Problem to solve:
The expected output is every entry, copied exactly.

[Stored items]

——————

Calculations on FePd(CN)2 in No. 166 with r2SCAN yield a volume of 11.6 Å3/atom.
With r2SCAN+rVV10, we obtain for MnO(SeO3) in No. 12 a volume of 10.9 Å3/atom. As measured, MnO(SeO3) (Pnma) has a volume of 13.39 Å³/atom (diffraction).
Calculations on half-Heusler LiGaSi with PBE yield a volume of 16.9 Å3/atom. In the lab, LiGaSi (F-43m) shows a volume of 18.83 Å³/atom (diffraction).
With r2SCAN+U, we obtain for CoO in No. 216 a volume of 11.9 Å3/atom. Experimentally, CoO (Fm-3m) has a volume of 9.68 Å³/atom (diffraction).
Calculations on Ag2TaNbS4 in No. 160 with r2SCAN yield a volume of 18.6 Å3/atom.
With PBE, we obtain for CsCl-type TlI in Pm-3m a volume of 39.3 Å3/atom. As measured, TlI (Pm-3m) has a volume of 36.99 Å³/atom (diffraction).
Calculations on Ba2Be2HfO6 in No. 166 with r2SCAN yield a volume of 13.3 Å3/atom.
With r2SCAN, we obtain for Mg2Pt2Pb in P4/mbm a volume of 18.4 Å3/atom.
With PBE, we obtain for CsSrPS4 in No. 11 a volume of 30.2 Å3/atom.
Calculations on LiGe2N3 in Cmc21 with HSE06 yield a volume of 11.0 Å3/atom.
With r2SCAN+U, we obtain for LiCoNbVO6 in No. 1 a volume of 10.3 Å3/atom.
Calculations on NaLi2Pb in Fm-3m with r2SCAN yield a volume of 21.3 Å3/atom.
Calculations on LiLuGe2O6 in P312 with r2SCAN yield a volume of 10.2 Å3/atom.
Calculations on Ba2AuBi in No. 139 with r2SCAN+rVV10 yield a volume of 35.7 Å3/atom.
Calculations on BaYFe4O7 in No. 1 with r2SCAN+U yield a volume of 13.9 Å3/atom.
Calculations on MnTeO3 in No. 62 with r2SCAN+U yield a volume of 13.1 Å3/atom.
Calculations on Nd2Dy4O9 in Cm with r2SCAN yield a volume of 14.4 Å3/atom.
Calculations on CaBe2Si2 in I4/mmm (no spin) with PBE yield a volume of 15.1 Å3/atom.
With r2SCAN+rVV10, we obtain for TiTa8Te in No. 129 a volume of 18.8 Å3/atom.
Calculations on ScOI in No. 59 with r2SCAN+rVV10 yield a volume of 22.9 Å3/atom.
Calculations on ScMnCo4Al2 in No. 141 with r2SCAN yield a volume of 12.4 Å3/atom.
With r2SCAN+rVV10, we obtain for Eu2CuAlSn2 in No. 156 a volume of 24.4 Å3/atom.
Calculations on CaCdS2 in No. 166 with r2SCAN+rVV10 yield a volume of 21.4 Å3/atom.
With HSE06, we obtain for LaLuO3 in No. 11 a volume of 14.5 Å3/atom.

——————

Exercise response:
Calculations on FePd(CN)2 in No. 166 with r2SCAN yield a volume of 11.6 Å3/atom.
With r2SCAN+rVV10, we obtain for MnO(SeO3) in No. 12 a volume of 10.9 Å3/atom. As measured, MnO(SeO3) (Pnma) has a volume of 13.39 Å³/atom (diffraction).
Calculations on half-Heusler LiGaSi with PBE yield a volume of 16.9 Å3/atom. In the lab, LiGaSi (F-43m) shows a volume of 18.83 Å³/atom (diffraction).
With r2SCAN+U, we obtain for CoO in No. 216 a volume of 11.9 Å3/atom. Experimentally, CoO (Fm-3m) has a volume of 9.68 Å³/atom (diffraction).
Calculations on Ag2TaNbS4 in No. 160 with r2SCAN yield a volume of 18.6 Å3/atom.
With PBE, we obtain for CsCl-type TlI in Pm-3m a volume of 39.3 Å3/atom. As measured, TlI (Pm-3m) has a volume of 36.99 Å³/atom (diffraction).
Calculations on Ba2Be2HfO6 in No. 166 with r2SCAN yield a volume of 13.3 Å3/atom.
With r2SCAN, we obtain for Mg2Pt2Pb in P4/mbm a volume of 18.4 Å3/atom.
With PBE, we obtain for CsSrPS4 in No. 11 a volume of 30.2 Å3/atom.
Calculations on LiGe2N3 in Cmc21 with HSE06 yield a volume of 11.0 Å3/atom.
With r2SCAN+U, we obtain for LiCoNbVO6 in No. 1 a volume of 10.3 Å3/atom.
Calculations on NaLi2Pb in Fm-3m with r2SCAN yield a volume of 21.3 Å3/atom.
Calculations on LiLuGe2O6 in P312 with r2SCAN yield a volume of 10.2 Å3/atom.
Calculations on Ba2AuBi in No. 139 with r2SCAN+rVV10 yield a volume of 35.7 Å3/atom.
Calculations on BaYFe4O7 in No. 1 with r2SCAN+U yield a volume of 13.9 Å3/atom.
Calculations on MnTeO3 in No. 62 with r2SCAN+U yield a volume of 13.1 Å3/atom.
Calculations on Nd2Dy4O9 in Cm with r2SCAN yield a volume of 14.4 Å3/atom.
Calculations on CaBe2Si2 in I4/mmm (no spin) with PBE yield a volume of 15.1 Å3/atom.
With r2SCAN+rVV10, we obtain for TiTa8Te in No. 129 a volume of 18.8 Å3/atom.
Calculations on ScOI in No. 59 with r2SCAN+rVV10 yield a volume of 22.9 Å3/atom.
Calculations on ScMnCo4Al2 in No. 141 with r2SCAN yield a volume of 12.4 Å3/atom.
With r2SCAN+rVV10, we obtain for Eu2CuAlSn2 in No. 156 a volume of 24.4 Å3/atom.
Calculations on CaCdS2 in No. 166 with r2SCAN+rVV10 yield a volume of 21.4 Å3/atom.
With HSE06, we obtain for LaLuO3 in No. 11 a volume of 14.5 Å3/atom.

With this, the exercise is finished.